The investigation comes after a former Facebook employee admitted to the tech blog Gizmodo that they routinely suppressed conservative news from the "trending topics" section.
 
In a letter, Sen. John Thune, chairman of the Senate Commerce Committee, asked the tech giant to answer questions about its news curation practices.
 
"If there's any level of subjectivity associated with it, or if, as reports have suggested that there might have been an attempt to suppress conservative stories or keep them from trending and get other stories out there, I think it's important for people to know that," the South Dakota Republican told reporters on Tuesday. 
 
"That's just a matter of transparency and honesty, and there shouldn't be any attempt to mislead the American public," he said.

Facebook says there's no evidence to support such allegations.

"There are rigorous guidelines in place for the review team to ensure consistency and neutrality," Facebook Vice President Tom Stocky wrote in a post.

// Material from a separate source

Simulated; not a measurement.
{"formula": "NiF3", "space_group": "R-3", "property": "band gap and magnetic moments under pressure", "method": {"name": "r²SCAN+U (U = 2.4 eV on Ni), from cells of slightly less and more volume with the shape and atoms relaxed, at 0 K", "program": "dft", "known_error": "In our tests of r²SCAN on nine mostly stiff crystals without moments, the gap's dE/d ln V was on average 1.0 eV from the measured one and its dE/dP 7 meV per GPa, though a soft crystal's error per GPa can be many times that, and those tests say nothing of a magnet's slopes."}, "notes": ["The remaining notes are on the crystal's structure and ground state.", "In our tests on five chlorides and bromides, the gap in r²SCAN with a U was up to 1.5 eV too narrow. We have tested no fluoride, whose gap may be several eV too narrow.", "r²SCAN+U can choose the wrong magnetic order, or give one to a crystal that really has none."], "caution": "Some of these results are doubtful; see the notes after them.", "values": {"gap_slope_with_pressure_meV_per_GPa": 19.8, "gap_slope_with_log_volume_eV": -1.06, "least_direct_gap_slope_with_log_volume_eV": 0.17, "log_moment_slope_with_log_volume": 0.21, "hydrostatic_bulk_modulus_GPa": 53.5}, "structure": {"cell": {"a": 4.778, "c": 13.001}, "sites": [["Ni", "3a", 0, 0, 0], ["Ni", "3b", 0, 0, 0.5], ["F", "18f", 0.0212, 0.3687, 0.2462]], "relaxed_in": "r²SCAN+U (U = 2.4 eV on Ni)", "starting_structure": "a calculated one from the Materials Project"}, "ground_state": {"method": "r²SCAN+U", "program": "dft", "energy_above_hull_meV_per_atom": 0, "band_gap_eV": 1.41, "magnetic_order": "ferromagnetic"}, "notes_on_the_results": {"notes": ["With 2% less and more volume (steps of 0.02 in ln V), and the shape and atoms relaxed, in the same magnetic order, the pressure changes by +1.13 and −1.01 GPa, which is a bulk modulus of 53.5 GPa. Each 1% of volume changes a by 0.48% and c by 0.03%.", "The r²SCAN+U gap changes by +20 meV when squeezed and by −22 meV when stretched, so dE/d ln V is −1.06 eV and dE/dP is 19.8 meV per GPa.", "The least direct gap changes by −5 meV when squeezed and by +2 meV when stretched, so its dE/d ln V is 0.17 eV and its dE/dP is −3.1 meV per GPa. The two sides differ, so that slope is rough.", "The integral of the spin density's size, which is 0.28 μB per atom, changes by −0.39% when squeezed and by +0.47% when stretched, so d ln m/d ln V is 0.21. The net moment doesn't change.", "A slope of under 1 eV in the volume is within the method's error, so even its sign is unsure."]}, "run_times": {"this_property": ["r²SCAN+U relaxation in a fixed cell, 5 runs (8 atoms, 448 k-points, spin-polarised): from 13 s (1 step) to 70 s (3 steps) on 16 vCPUs (AMD EPYC), summing to 2.7 min.", "r²SCAN+U single point with band energies, 3 runs (8 atoms, 448 k-points, bands at 43 k-points, spin-polarised): 37 to 39 s each on 4 vCPUs (AMD EPYC), summing to 1.9 min.", "Together these used 51 vCPU-minutes."]}}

He added that the guidelines don't permit political perspectives to be suppressed or one viewpoint or outlet to be prioritized over another.

But a former Facebook worker told Gizmodo employees of the tech giant prevented stories about the conservative CPAC, Mitt Romney and Rand Paul from appearing on the site, despite the fact that they were trending among users on Facebook.

According to Gizmodo, several former Facebook "news curators," as they were known internally, also said "they were instructed to artificially 'inject' selected stories into the trending news module even if they weren't popular enough to warrant inclusion -- or in some cases weren't trending at all."

"Depending on who was on shift, things would be blacklisted or trending," the former curator told Gizmodo.  "I'd come on shift, and I'd discover that CPAC or Mitt Romney or Glenn Beck or popular conservative topics wouldn't be trending because either the curator didn't recognize the news topics or it was likely they had a bias against Ted Cruz."

Gizmodo reported that the former worker made note of which stories that were suppressed, such as "former IRS official Lois Lerner, popular conservative news maker The Drudge Report and former Navy SEAL Chris Kyle, who was murdered in 2013.